EXERCISE DESCRIPTION - In the passage below about The Holy Blood and The Holy Grail, what word did Arnaud de Sède use to describe the story of a 1,000-year-old Priory of Sion?

PASSAGE TO READ -
##########
Historian Richard Barber wrote:

The Templar-Grail myth ... is at the heart of the most notorious of all the Grail pseudo-histories, The Holy Blood and The Holy Grail, which is a classic example of the conspiracy theory of history ... It is essentially a text which proceeds by innuendo, not by refutable scholarly debate ... Essentially, the whole argument is an ingeniously constructed series of suppositions combined with forced readings of such tangible facts as are offered.[9]

In 2005, Tony Robinson narrated The Real Da Vinci Code, shown on Channel 4, a critical evaluation of the main arguments of Baigent, Leigh and Lincoln (and subsequently Dan Brown). The programme included lengthy interviews with many of the protagonists. Arnaud de Sède, son of Gérard de Sède, stated categorically that his father and Plantard had made up the existence of a 1,000-year-old Priory of Sion, and described the story as "piffle."[21] The programme concluded that, in the opinion of the presenter and researchers, the claims of Holy Blood were based on little more than a series of guesses.
##########
GIVEN DATA -
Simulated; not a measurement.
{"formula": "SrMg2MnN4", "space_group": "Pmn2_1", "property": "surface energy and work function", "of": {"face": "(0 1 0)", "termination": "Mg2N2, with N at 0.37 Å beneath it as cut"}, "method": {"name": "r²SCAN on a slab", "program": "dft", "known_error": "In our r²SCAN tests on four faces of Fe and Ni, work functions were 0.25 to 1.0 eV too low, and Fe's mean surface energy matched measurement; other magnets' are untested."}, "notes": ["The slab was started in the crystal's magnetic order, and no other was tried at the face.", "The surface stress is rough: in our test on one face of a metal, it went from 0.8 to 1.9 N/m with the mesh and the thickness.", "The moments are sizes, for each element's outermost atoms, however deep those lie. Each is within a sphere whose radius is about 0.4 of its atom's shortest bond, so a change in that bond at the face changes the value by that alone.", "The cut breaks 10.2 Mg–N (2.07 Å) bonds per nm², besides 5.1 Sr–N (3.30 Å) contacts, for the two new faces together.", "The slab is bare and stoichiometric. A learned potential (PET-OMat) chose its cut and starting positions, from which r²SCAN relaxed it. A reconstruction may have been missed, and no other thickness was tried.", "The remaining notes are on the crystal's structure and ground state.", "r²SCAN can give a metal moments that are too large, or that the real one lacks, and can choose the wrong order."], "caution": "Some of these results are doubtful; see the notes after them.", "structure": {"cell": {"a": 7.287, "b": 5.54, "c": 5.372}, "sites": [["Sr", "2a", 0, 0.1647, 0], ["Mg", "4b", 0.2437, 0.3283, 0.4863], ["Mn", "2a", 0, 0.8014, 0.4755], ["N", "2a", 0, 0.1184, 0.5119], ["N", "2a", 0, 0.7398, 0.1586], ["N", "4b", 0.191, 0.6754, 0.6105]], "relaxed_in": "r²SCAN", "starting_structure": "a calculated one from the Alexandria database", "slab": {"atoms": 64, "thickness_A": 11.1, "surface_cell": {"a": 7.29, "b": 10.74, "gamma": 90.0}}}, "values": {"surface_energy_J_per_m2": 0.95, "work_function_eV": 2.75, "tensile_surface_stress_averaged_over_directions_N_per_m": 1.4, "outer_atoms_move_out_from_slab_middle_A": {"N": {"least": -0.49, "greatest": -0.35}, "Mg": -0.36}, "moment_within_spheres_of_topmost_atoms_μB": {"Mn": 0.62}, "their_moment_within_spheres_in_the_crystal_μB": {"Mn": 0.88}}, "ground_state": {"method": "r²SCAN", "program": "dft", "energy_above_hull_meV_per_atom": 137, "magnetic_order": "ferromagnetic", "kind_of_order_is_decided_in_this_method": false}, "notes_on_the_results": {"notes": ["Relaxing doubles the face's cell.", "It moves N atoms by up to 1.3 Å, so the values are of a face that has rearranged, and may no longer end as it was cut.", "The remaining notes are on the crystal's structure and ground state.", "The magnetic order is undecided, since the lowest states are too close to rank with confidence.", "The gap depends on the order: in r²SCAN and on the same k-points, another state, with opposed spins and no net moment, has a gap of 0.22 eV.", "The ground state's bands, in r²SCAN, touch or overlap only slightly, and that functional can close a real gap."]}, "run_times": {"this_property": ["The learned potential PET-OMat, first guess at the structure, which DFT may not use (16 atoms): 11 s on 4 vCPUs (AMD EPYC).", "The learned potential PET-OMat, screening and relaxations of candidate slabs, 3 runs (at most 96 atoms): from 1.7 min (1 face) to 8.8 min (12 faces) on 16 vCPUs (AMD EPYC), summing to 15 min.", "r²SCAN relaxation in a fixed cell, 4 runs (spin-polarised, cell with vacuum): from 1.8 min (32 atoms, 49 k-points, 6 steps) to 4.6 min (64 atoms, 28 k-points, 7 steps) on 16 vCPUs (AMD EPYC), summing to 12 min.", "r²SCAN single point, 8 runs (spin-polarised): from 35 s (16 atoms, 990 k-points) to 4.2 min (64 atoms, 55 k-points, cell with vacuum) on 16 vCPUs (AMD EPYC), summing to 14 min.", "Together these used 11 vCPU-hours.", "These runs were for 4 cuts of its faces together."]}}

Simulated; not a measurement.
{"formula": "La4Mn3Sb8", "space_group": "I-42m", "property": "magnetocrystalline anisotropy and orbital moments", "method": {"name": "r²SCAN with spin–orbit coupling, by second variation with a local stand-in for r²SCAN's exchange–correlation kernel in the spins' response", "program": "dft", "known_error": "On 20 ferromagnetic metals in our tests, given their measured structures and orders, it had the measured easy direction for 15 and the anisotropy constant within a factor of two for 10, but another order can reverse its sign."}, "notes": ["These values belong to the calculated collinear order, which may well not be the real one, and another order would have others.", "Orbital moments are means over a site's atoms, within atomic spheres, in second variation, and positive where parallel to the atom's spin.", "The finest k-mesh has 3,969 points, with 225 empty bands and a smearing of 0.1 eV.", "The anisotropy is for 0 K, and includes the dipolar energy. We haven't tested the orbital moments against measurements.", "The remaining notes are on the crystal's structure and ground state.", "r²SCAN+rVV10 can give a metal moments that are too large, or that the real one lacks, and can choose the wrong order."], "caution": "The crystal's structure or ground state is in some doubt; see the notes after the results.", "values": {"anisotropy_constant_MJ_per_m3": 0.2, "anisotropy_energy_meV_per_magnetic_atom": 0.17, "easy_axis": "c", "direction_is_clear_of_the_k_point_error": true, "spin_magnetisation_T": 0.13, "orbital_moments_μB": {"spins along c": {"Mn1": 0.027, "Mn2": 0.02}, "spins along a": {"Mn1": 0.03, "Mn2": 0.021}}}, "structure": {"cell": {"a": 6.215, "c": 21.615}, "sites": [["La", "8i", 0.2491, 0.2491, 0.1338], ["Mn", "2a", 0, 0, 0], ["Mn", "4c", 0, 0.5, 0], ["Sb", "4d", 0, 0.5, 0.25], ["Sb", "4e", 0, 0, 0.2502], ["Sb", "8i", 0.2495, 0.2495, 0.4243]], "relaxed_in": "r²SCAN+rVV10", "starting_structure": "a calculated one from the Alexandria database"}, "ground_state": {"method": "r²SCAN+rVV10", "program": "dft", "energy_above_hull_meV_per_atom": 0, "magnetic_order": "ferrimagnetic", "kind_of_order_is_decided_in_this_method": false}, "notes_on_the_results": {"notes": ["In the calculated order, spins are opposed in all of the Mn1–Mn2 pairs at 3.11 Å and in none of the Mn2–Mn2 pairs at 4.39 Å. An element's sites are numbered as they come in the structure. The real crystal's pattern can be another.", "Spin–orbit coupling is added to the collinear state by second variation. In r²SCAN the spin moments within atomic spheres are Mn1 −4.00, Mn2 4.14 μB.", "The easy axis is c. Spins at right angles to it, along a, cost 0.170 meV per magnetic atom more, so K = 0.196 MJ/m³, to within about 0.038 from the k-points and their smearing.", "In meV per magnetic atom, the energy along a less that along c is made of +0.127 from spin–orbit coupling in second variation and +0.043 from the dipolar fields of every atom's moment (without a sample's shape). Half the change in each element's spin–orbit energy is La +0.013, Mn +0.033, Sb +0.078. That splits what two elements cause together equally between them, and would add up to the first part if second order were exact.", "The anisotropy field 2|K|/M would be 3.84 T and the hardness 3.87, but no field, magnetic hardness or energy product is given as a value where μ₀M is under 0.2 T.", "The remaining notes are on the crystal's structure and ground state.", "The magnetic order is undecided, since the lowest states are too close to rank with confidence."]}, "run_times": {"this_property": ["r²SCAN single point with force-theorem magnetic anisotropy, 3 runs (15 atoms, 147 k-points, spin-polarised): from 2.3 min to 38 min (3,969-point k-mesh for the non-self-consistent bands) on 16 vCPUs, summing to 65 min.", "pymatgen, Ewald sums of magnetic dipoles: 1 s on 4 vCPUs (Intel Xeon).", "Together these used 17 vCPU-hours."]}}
##########
ANSWER SPACE - He called it "piffle."